State v. Jones, 267 N.C. 434 (1966)

May 25, 1966 · Supreme Court of North Carolina
267 N.C. 434

STATE OF NORTH CAROLINA v. JOHN HENRY JONES.

(Filed 25 May, 1966.)

Appeal by defendant from McLean, J., January 4, 1966, Regular Schedule A Criminal Session of Mecklenburg.

Defendant, together with one James Clarence Hallman, was tried upon a bill of indictment charging (1) that on October 28, 1965, with the intent to commit a felony therein, he did break and enter the building of Lucenda Blackmon wherein she conducted a restaurant known as Chick-N-Ribs; and (2) that on the same day he did unlawfully steal and carry away from the premises of Lucenda Blackmon 10 cases of beer valued at $38.00.

The State’s evidence tended to show: Jones was the cook at the Chick-N-Ribs; Hallman was the delivery boy. When the restaurant closed at 1:30 a.m., they remained in the parking lot. Shortly after 2:00 a.m., a taxi driver observed Jones and Hallman inside the restaurant. He notified the police who arrived just as the two left in a station wagon. A kitchen window and the door to the storage room, wherein beer and other items for sale were kept, had been broken. Several cases of beer valued at $57.45 were missing. When Jones and Hallman were apprehended in the station wagon approximately one and one-half hours later, Jones had been drinking and Hallman was drunk. No beer, however, was found in the vehicle. Each defendant, testifying in his own behalf, denied that he had broken into the restaurant. Defendant Jones, on cross-examination, admitted previous convictions of robbery, forgery, breaking and entering, resisting arrest, carrying a concealed weapon, and violations of the automobile laws.

Assigned task
According to the court opinion in State v. Jones, what job did Hallman have at the Chick-N-Ribs?

Data section
1.56, 10.201], [-6.015, 7.164, 10.165], [0.65, 3.096, 11.216], [-5.685, 3.196, 11.721], [-7.838, 4.296, 12.227], [-3.53, 5.063, 12.443], [-1.97, 3.076, 12.402], [-5.148, 7.792, 12.601], [-7.813, 10.846, 12.53], [-8.517, 7.643, 12.738], [0.06, 1.869, 13.441], [0.989, 5.485, 13.246], [-4.348, 2.796, 13.733], [-6.114, 5.261, 14.982], [-6.261, 10.247, 15.185], [-2.499, 6.47, 15.283], [-2.136, 2.41, 16.022], [1.263, 2.506, 15.778], [-8.275, 7.667, 16.122], [0.308, 4.973, 16.394], [-3.785, 8.98, 16.917], [0.324, 1.13, 17.71], [-3.584, 4.772, 18.187], [-1.418, 7.809, 18.694], [-5.648, 7.11, 18.553], [-9.026, 5.649, 18.802], [2.733, 4.224, 18.37], [-0.827, 3.678, 19.211], [-7.621, 3.783, 22.514], [-7.665, 8.385, 22.579], [0.454, 1.334, 22.345], [0.426, 6.028, 23.004], [-3.663, 4.907, 21.635], [-9.716, 5.455, 25.992], [2.644, 4.192, 26.635], [-1.525, 3.19, 26.741], [-1.498, 8.021, 26.464], [-5.148, 6.555, 25.769]]}}], "notes_on_the_results": {"notes": ["in cell 1 the two interfaces together are rich in the semiconductor's anions, as the search could choose among a face's endings and add atoms; a real contact with fewer to draw on could have another barrier", "in all of its cells the two crystals have mixed, so the interface isn't abrupt: the barrier there is that of the mixed layer found, and not of the contact's own crystal and face, and the interface energy includes the heat of that reaction, as far as this thin cell and short search let it go", "the search could add or remove atoms at the chemical potentials given, as if from a reservoir, and the interface energy includes what that gained; had the two crystals been their only source, with pure elements left over, the same cells would give −1.96 J/m², or less if those elements reacted in turn", "the calculated gap is 0.2 to 0.4 eV narrower than the measured one"]}, "run_times": ["structure search with the learned potential PET-MAD, 2 runs (96 to 136 atoms): 337 to 432 s each on 16 vCPUs (AMD EPYC).", "r²SCAN relaxation in our DFT code, 2 runs (96 to 136 atoms): 237 to 330 s each on 16 vCPUs (AMD EPYC).", "r²SCAN single point in our DFT code (96 atoms): 725 s on 16 vCPUs (AMD EPYC).", "r²SCAN single point in our DFT code (136 atoms): 125 s on 60 vCPUs (AMD EPYC)."]}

Task output
Delivery boy.